In time, most Whigs found their way to Burke. They followed him in support of the Tory government of William Pitt the Younger, who responded to France’s declaration of war against Britain with a British declaration of war (1793) on France’s revolutionary government. Burke encouraged that war and opposed offers of peace that he viewed as appeasement.
In these years, he lost his son, Richard, who had but recently taken over Burke’s seat in Parliament. It was a heavy blow. Burke continued to fight for Catholic Emancipation in Ireland, a cause in which Richard had achieved some early successes. Burke thus returned to the agenda of the Irish Enlightenment.
He became involved in 1795 with one of Parliament’s long series of clashes over the corn laws (“corn” in Britain referring not to American maize but various grains used in fermentation), opposing government regulation. He set forth his view of the proper limits of government, arguing that “the State ought to confine itself to what regards the State, or the creatures of the State, namely, the exterior establishment of its religion; its magistracy; its revenue; its military force by sea and land; the corporations that owe their existence to its fiat; in a word, to everything that is truly and properly public, to the public peace, to the public safety, to the public order, to the public prosperity.”
For this articulation of Enlightenment liberal economic reasoning, he earned from Adam Smith the compliment that he was “the only man I ever knew who thinks on economic subjects exactly as I do, without any previous communications having passed between us." It seems extravagant praise, but we can speculate that Smith is factoring in the prominence of the man espousing these principles in the face of obvious political pressure. 

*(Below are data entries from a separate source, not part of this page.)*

Calculated properties

Crystal & Symmetry & Case & Functional & Remark & Result \\
\hline
Al3Ti & I4/mmm & free-standing 0.23 nm thick (112) film, D022 structure, 1 atomic layer, 300 K, current along [1-10] & PBEsol on rescaled r2SCAN geometries & not checked against measurements & width-normalized ballistic conductance 2.66 G₀/nm; ballistic conductance per unit cross-sectional area 0.904 ×10¹⁵ S/m²; specific ballistic conductance (G/A) divided by its bulk value 1.85; ratio of electrical conductivity to that of the bulk for a common constant relaxation time 1.88; majority-spin fraction of the ballistic conductance 42 % \\
interstitial H near the interface of monoclinic ZrO2(001) on amorphous SiO2 & - & 4.7 Å into the monoclinic ZrO2 from interface 1, bonded to 1 O at charge +1, bonded to 3 Zr at charge -1 & HSE06 hybrid DFT & one site in one model; a metastable level; the H stays a proton, with its electrons on the stack's own atoms; this method missed its lab check & trap energy ET − EV for the 0/-1 transition, with respect to the a-SiO2 valence band 3.58 eV; trap level (0/-1) below EC of a-SiO2 3.89 eV \\
amorphous Ga2O3 & - & hydroxyl's O at interstitial H (charge +1) & LAK ΔSCF on r2SCAN geometries & a learned potential made the glass; some sites include a lasting rearrangement of the glass & 1σ spread of the O 1s core-level binding-energy shift over 16 sites 0.37 eV \\
C-type Y2O3 & - & Y monovacancy, charge +1, spin 1, on the Y site with 6 O at a mean 2.28 Å, about C1 symmetry, nucleus: Y with 6 O at 2.21 to 2.33 Å, 2.28 Å from the atom with the most spin & HSE06 hybrid DFT & the state is in doubt; the isotropic part lacks core polarization & smallest-magnitude principal value of the ⁸⁹Y hyperfine tensor 3.13 MHz; ⁸⁹Y hyperfine A-tensor eigenvalue of second-largest magnitude 3.21 MHz; ⁸⁹Y principal hyperfine coupling constant (largest in magnitude) 3.56 MHz \\
otherwise unpassivated Si(001)-(2×1) with Ge in the topmost layer & - & reaction C2H5* → H* + C2H4(g) (β-hydride elimination; the group's β H atom goes to a surface Ge atom that is two bonds from its site) at the two atoms of one dimer (Ge-C2H5 and Ge-H), 2.36 nm² cell & HSE06-D3(BJ)//r2SCAN+rVV10 & not checked against measurements; a spin crossing wasn't calculated; a state with two lone dangling bonds may have a lower, spin-polarized form & activation energy Ea 1.98 eV; reverse barrier from the adsorbed products 0.54 eV \\
Si-N bond breaking in silicon nitride (modeled by the cluster Si(NH2)3-NHSiH3) by H2O with assistance from 1,2-ethanediamine in aqueous solution & - & 3 further explicit waters, etchant at 1 mol/L, associative path & PBE0-D3(BJ)/SMD//B3LYP-D4 & this method missed its lab check & free energy of adduct intermediate IM3 with respect to the isolated reactants at 25 °C -4.9 kJ/mol; Gibbs free energy of the fourth transition state (H transfer) relative to the separated reactants at 25 °C 53.2 kJ/mol; Gibbs free energy of the fourth intermediate (adduct) relative to the separated reactants at 25 °C 47.0 kJ/mol; relative free energy ΔG of the adduct IM5 at 25 °C (separated reactants taken as zero) 24.5 kJ/mol; ΔG(TS6, Si–N cleavage) vs. separated reactants at 25 °C 36.1 kJ/mol; free energy of the product complex with respect to the isolated reactants at 25 °C -18.2 kJ/mol \\
ordered Hf0.5Zr0.5O2 & Pc & substitutional C impurity at the O site adjacent to H in an interstitial position, polar orthorhombic phase, Hf and Zr in alternate (001) planes, charge 0, spin 1/2, on the O site with 2 Hf and 1 Zr at a mean 2.11 Å, about C1 symmetry, nucleus: O with 2 Hf at 2.05 to 2.16 Å and 1 Zr at 2.15 Å, 2.83 Å from the atom with the most spin & r2SCAN on HSE06 geometries & this charge is never the stable one & e²qQ/h for ¹⁷O 1.51 MHz; N↑ − N↓ in the atom's Voronoi cell 0.022 electrons \\
bulk Si (Fd-3m) containing Te_Si defects at a site fraction of 1.56% (7.7×10²⁰ cm⁻³) & - & periodic array of neutral dopants, at the undoped r2SCAN lattice, no spin-orbit coupling & TASK on r2SCAN geometries & not checked against measurements & change in energy on doping of the lowest level arising from the conduction band edge splitting -0.222 eV; Bloch spectral weight of the lowest-lying level of the split CB edge 74 %; doping-induced shift of the second-lowest level of the split conduction band edge -0.029 eV; spectral weight of the second-lowest level formed by splitting of the conduction band edge Ec 9 %; doping-induced shift of the third-lowest sublevel of the split conduction band edge 0.317 eV; spectral weight of the third-lowest level into which the conduction band edge splits 13 % \\
isolated system of one neutral bromine atom and one neutral krypton atom & - & lowest electronic state found, relative to the separate atoms & scalar-relativistic CCSD(T) & not checked against measurements & two-body interaction energy at 1.2 Å separation 78.80 eV; two-body interaction energy at 1.3 Å separation 53.97 eV; two-body interaction energy at 1.4 Å separation 37.38 eV; two-body interaction energy at 1.5 Å separation 26.37 eV; two-body interaction energy at 1.6 Å separation 19.11 eV; two-body interaction energy at 1.8 Å separation 9.822 eV \\
formation of neutral [MnCl(OH)(H2O)4] and H⁺ from the [MnCl(H2O)5]⁺ cation in water & - & - & r2SCAN-D4/SMD//B3LYP-D4 with 12 explicit outer waters & the same calculation in ωB97M-V/SMD missed its lab check; the method's mean absolute error on like measurements is 2.6 log units & acid ionization constant (pK_a) at 25 °C 7.4 \\
amorphous InGaZnO4 with 6.9 OH per nm² & - & surface O atom (bonded to Zn, and to W of the adsorbate; 0.3 Å below the adsorbate-free surface's top heavy atom) beside intact adsorbed WF6, coverage 0.86 per nm² & PBEsol ΔSCF on r2SCAN+rVV10 geometries & its lab check passed, but had no case like this; one small patch, and a learned potential made the glass; the surface is metastable, as it has a lower form; a bond of the surface opens & O 1s core-electron binding energy (CEBE) from the adsorbate-free substrate's vacuum level on a scale anchored to one measured line 536.26 eV; O 1s CLS relative to the substrate component 1.61 eV \\
cleavage of the MoBr(CO)–Br bond in gas-phase MoBr2(CO) & - & - & CCSD(T)//ωB97X-D3(BJ) & not checked against measurements & bond dissociation energy at 0 K 2.93 eV \\
Cu(hfac)2 adsorbed on Cu(111) & - & hfac: hexafluoroacetylacetonate & rev-vdW-DF2 & this method missed its lab check on binding energies & G_ads (harmonic), 10 Pa, 200 °C -0.31 eV; G_ads (harmonic), 10 Pa, 300 °C -0.03 eV; G_ads (harmonic), 10 Pa, 400 °C 0.24 eV \\
surface step H2O* + I* → HI* + OH* on the Al/Co-terminated (110) face of CoAl & - & - & RPBE//rev-vdW-DF2 & not checked against measurements & reaction energy for separately adsorbed reactants and products 1.33 eV \\
the gas-phase dissociative electron attachment e⁻ + 4-CF3C6H4NH2 → C7H4F3 (SMILES FC(F)(F)c1cc[c]cc1) + NH2⁻ & - & parent molecule: 4-(trifluoromethyl)aniline & PBE0-D3(BJ)//ωB97X-D3(BJ) & not checked against measurements & 0 K thermochemical limit for the reaction 3.98 eV \\
AlIr & Pm-3m & suspended 0.83 nm diameter [100]-oriented nanowire, 12 atoms per repeat, as Al6Ir6, 300 K, current along the wire & RPBE on rescaled r2SCAN geometries & not checked against measurements & ballistic conductance Gb with EF shifted by -0.2 eV 6.07 G₀; ballistic conductance Gb with EF shifted by -0.1 eV 6.74 G₀; ballistic conductance Gb with EF shifted by +0.1 eV 6.23 G₀; ballistic conductance Gb with EF shifted by +0.2 eV 5.67 G₀ \\
w-AlN:La with La at 16.7% of cation sites & - & stress-free, one quasi-random Al40La8N48 cell, uniform polarization reversal through the layered hexagonal structure & DFT (PBEsol) & not checked against measurements & energy barrier for polarization reversal 277.6 meV per formula unit; energy of the switched state relative to the initial state, with the dopant sites unchanged 10.5 meV per formula unit; switched charge density along c divided by two (Ps) 121.1 μC/cm² \\
amorphous Ta2O5 with 4.7 OH per nm² & - & reaction HfCp2Me2 → Hf(C5H5)2Me* + Me* (HfCp2Me2 = bis(cyclopentadienyl)dimethylhafnium), 1.27 nm² cell & r2SCAN+rVV10 & one patch of a glass that a learned potential made; the slab has a lower form & newly formed Hf-O bond length in the product 2.08 angstrom; newly formed C-Ta bond length in the product 2.18 angstrom \\
amorphous gallium zinc oxide with an atomic Ga:Zn ratio of 2:1 & - & O atom (bonded to 1 Ga and 3 Zn; 3.19 Å from the defect) at an O vacancy holding one H (charge -1; as H on metal; the missing O was bonded to 2 Ga and 2 Zn; nearest metals Ga at 1.1 Å, Ga at 1.7 Å, Zn at 2.5 Å, Ga at 3.2 Å and Zn at 3.4 Å) & LAK on r2SCAN geometries & such values missed their lab check; a learned potential made the glass; metals trap two of the electrons, and in HSE06 such forms are almost never as stable as charge +1; includes a lasting rearrangement of the glass & ¹⁷O C_Q 3.61 MHz \\
AlN(0001), with NH2 on three in four of the top Al atoms and NH3 on the rest & - & reacted hexafluoroacetylacetone (enol) (split into C5HF6O2 (with no bond to the surface) and H (on N)), coverage 1.00 per nm² & r2SCAN on r2SCAN+rVV10 geometries & the slab has an unscreened polarization field; other products may be lower & adsorbate-induced vacuum level shift relative to the adsorbate-free surface 1.71 eV \\
gas-phase ion-pair formation e⁻ + MoO2(Me-amd)2 → MoO(Me-amd)2⁺ + O⁻ + e⁻ & - & Me-amd: N,N'-dimethylacetamidinato & B2GP-PLYP-D3(BJ)//ωB97X-D3(BJ) & not checked against measurements & 0 K thermochemical limit for the reaction 9.54 eV \\
pristine bixbyite In2O3(111) surface & - & top In atom (originally bonded to 5 O) carrying 2 CH3COO (the surface has 2 H on its O atoms), 1.78 nm² cell & r2SCAN+rVV10 & a state may be metastable & Bader net atomic charge (NAC) of In 2.00 e; total Bader charge on the ligands -1.47 e; outward relaxation of the In atom 0.15 angstrom; shortest indium–surface bond length 2.08 angstrom; number of bonds still linking the In atom to the surface 5 \\
gas-phase dissociative ionization e⁻ + SiF3(acac) → SiF3⁺ + acac + 2 e⁻ & - & acac: acetylacetonato & r2SCAN-D4//ωB97X-D3(BJ) & not checked against measurements & 0 K thermochemical limit for the reaction 13.84 eV \\
the gas-phase dissociative electron attachment e⁻ + SnMe(CF3) → SnMe⁻ + CF3 & - & - & B2GP-PLYP-D3(BJ)//ωB97X-D3(BJ) & not checked against measurements & 0 K thermochemical limit for the reaction 1.59 eV \\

Other issues engaging Burke later in life were pernicious aspects of the Protestant Ascendancy in Ireland and what he called the “corporate tyranny” of the British East India Company. Still, he continued to name “Jacobinism” as “the greatest evil.”
By 1796, Burke knew he was dying, his stomach “irrecoverably ruind.” Till the end, he rebuffed attempts by colleagues like Fox to reestablish friendships sundered by the debates over France and his defense of Irish Catholics and Indian victims of the British East India Company. Burke would have no part of it. He often had been isolated in Parliament by men who impugned the sincerity of his convictions. He wrote now that he believed that “the principles which he has endeavoured to maintain are necessary to the welfare and dignity of his country, and that these principles can be enforced only by the general persuasion of his sincerity.”
He did not make the concession of communicating this directly to Fox but presented it through Mrs. Burke.
On July 9, 1797, at age eighty-eight, Burke died at his mansion, Beaconsfield, in Buckinghamshire, and is buried there beside his son and brother.